WHAT IS REQUIRED
Your task is to copy every line of the records below that contains "Pmmm".
◇ ◇ ◇
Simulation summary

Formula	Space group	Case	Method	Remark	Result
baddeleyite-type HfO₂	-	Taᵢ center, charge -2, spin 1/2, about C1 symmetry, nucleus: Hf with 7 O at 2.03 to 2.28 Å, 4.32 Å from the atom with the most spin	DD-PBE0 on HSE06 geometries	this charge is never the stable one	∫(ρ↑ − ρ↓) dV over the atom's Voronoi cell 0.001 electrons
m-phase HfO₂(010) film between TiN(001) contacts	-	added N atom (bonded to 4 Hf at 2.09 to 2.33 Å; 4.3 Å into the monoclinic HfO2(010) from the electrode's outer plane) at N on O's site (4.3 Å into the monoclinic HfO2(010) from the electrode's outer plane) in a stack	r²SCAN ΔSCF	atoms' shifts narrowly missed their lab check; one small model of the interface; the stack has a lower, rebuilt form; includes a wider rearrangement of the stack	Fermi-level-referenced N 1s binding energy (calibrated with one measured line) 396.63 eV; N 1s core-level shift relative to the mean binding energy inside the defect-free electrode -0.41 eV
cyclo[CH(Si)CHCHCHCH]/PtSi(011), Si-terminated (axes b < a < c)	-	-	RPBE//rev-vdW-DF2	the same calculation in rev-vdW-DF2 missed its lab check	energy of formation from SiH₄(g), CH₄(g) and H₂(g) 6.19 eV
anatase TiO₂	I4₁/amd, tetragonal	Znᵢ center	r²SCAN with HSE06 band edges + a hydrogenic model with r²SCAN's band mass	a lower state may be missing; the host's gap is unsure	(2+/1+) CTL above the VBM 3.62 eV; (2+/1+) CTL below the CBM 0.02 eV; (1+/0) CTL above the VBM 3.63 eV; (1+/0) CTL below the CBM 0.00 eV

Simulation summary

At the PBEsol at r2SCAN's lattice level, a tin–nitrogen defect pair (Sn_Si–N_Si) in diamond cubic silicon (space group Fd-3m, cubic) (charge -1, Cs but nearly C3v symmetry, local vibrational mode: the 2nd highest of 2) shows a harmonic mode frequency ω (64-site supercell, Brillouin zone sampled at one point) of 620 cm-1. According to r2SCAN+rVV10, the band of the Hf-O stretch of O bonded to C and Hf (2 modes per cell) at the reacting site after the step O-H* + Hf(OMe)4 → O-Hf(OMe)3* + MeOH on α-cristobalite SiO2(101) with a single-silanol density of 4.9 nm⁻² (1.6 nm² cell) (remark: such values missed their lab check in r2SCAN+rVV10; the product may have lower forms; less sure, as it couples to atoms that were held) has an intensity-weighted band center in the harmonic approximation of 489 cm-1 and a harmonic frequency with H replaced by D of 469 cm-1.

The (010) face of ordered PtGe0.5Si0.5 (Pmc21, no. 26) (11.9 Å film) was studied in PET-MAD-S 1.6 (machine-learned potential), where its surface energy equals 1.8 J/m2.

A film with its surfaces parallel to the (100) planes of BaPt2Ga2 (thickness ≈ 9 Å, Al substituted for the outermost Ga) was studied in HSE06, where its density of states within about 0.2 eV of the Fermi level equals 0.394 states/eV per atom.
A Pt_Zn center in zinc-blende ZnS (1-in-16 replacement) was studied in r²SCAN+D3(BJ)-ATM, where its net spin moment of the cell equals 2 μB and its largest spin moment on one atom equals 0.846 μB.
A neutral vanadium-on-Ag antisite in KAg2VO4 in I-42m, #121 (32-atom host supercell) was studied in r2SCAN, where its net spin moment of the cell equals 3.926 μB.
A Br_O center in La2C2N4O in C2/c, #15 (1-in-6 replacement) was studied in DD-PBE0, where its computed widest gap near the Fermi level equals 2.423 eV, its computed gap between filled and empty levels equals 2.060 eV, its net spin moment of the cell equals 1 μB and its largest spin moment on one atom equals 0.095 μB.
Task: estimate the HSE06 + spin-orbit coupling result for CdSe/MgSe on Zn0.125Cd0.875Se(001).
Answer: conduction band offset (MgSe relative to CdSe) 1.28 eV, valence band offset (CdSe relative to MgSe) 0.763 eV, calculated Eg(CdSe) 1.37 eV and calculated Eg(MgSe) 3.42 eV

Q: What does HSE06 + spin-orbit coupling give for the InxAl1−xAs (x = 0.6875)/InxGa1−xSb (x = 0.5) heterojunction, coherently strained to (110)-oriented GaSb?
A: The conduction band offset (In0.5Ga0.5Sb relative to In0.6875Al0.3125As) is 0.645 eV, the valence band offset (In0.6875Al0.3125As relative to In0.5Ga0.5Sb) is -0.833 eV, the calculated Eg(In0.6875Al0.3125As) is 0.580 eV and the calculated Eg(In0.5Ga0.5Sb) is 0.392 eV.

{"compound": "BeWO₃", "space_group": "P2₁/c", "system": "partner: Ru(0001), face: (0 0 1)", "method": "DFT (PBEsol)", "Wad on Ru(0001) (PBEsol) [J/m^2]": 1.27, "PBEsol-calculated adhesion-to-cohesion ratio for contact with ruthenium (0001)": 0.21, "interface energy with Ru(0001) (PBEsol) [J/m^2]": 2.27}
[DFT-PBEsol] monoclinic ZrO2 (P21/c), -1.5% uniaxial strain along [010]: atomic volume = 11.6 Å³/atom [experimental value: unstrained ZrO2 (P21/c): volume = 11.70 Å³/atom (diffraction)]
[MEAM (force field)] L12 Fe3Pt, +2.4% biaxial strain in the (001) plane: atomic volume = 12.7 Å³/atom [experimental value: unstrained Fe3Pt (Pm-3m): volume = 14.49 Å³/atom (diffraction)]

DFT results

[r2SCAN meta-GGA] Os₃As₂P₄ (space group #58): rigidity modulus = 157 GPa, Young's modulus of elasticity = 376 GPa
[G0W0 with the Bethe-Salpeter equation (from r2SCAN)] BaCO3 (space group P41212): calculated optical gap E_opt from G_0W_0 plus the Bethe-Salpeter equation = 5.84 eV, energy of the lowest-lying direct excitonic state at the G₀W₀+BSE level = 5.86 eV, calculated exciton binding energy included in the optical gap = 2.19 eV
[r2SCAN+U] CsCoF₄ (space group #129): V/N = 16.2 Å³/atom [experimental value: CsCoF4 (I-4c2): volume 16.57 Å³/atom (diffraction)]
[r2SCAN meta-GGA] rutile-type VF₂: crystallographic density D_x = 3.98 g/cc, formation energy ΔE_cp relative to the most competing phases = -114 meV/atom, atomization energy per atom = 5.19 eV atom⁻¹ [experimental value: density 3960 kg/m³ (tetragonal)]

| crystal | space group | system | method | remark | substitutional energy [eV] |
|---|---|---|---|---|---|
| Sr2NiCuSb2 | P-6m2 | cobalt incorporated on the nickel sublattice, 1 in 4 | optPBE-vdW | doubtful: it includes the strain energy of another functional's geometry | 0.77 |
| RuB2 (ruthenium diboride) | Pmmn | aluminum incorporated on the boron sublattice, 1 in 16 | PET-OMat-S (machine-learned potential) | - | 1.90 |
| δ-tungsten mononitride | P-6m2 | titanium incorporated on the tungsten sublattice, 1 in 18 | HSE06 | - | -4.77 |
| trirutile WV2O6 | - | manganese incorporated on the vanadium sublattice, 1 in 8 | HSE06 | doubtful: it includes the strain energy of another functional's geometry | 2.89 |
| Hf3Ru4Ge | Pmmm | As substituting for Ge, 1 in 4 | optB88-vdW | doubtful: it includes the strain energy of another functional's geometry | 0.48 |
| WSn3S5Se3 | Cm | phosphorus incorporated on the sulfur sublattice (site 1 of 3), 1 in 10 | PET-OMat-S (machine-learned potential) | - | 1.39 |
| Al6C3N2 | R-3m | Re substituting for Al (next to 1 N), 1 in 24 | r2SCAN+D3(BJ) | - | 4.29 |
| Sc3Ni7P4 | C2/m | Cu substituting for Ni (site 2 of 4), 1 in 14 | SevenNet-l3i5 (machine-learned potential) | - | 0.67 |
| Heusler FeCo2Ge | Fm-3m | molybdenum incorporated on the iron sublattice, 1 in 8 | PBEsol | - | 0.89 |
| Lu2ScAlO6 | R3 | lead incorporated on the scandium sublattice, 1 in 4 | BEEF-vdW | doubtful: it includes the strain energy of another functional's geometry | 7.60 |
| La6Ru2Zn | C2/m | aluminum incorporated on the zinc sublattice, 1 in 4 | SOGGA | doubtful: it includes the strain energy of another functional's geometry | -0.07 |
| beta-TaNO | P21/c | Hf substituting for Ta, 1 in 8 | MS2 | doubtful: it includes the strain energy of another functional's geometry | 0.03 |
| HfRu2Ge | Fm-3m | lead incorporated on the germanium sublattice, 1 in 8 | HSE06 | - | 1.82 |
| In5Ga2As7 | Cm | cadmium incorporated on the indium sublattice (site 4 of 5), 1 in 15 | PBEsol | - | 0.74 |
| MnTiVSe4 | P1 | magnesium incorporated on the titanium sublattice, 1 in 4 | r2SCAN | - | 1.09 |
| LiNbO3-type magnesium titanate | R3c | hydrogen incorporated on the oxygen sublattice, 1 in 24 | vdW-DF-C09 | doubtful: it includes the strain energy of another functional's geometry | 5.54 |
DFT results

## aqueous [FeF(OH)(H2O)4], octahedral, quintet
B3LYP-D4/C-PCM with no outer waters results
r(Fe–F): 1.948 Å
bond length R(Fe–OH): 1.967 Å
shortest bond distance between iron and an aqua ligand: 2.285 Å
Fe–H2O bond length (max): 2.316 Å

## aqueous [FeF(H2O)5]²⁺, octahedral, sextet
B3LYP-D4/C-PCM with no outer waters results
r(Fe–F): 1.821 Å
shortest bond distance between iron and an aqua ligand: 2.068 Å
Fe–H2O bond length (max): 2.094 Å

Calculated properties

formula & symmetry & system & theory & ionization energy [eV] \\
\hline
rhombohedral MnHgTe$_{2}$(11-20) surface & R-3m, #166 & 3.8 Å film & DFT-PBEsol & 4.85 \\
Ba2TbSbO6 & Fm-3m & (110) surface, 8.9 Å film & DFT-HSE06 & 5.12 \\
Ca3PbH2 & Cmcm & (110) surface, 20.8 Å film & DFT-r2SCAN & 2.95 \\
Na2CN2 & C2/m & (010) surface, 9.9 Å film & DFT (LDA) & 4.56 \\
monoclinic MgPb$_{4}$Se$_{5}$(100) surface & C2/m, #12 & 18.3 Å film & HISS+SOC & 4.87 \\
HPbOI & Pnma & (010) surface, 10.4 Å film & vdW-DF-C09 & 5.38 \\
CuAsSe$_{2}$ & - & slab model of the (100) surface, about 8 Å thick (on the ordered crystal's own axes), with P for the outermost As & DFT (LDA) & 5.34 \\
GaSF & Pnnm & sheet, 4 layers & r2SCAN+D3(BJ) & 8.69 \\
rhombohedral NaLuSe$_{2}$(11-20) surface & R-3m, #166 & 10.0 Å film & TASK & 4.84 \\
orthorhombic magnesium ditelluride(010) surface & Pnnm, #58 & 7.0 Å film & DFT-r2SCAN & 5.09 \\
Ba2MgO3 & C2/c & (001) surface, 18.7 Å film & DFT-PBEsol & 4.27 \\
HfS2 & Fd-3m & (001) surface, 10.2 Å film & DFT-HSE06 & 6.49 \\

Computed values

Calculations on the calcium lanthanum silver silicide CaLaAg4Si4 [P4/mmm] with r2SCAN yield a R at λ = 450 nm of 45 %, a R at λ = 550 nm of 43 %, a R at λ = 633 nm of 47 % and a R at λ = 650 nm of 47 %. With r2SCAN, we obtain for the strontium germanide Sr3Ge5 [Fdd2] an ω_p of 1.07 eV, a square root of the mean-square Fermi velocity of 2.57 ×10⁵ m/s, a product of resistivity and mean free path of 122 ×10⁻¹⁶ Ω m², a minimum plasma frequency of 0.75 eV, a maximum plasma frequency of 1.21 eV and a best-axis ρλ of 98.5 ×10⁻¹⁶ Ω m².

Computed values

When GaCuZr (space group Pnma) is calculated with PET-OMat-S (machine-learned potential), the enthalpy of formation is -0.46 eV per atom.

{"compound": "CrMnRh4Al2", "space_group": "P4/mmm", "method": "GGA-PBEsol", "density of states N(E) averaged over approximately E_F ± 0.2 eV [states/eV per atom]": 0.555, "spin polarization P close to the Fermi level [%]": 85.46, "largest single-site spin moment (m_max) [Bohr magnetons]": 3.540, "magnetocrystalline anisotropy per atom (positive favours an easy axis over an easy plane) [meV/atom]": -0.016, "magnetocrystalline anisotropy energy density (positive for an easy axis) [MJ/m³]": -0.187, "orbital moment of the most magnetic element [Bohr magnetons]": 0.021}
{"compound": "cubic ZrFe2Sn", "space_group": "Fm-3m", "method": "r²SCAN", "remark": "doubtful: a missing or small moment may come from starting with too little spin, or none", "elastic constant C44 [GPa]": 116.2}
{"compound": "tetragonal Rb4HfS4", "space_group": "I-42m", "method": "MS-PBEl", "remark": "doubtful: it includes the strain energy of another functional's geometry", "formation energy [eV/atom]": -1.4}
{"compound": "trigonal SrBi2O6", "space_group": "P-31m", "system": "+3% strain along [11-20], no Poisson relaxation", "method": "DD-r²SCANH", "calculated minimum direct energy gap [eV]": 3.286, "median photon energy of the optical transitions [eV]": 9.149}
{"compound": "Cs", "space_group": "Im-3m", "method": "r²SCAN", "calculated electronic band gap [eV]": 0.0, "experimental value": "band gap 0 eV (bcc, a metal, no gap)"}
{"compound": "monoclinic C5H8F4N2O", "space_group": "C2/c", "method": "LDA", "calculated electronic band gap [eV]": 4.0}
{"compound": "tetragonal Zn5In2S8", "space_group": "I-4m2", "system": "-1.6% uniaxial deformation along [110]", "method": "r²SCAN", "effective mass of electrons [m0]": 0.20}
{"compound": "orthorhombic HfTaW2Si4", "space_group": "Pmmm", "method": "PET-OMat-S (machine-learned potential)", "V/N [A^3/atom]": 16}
◇ ◇ ◇
RESPONSE AREA
| Hf3Ru4Ge | Pmmm | As substituting for Ge, 1 in 4 | optB88-vdW | doubtful: it includes the strain energy of another functional's geometry | 0.48 |
{"compound": "orthorhombic HfTaW2Si4", "space_group": "Pmmm", "method": "PET-OMat-S (machine-learned potential)", "V/N [A^3/atom]": 16}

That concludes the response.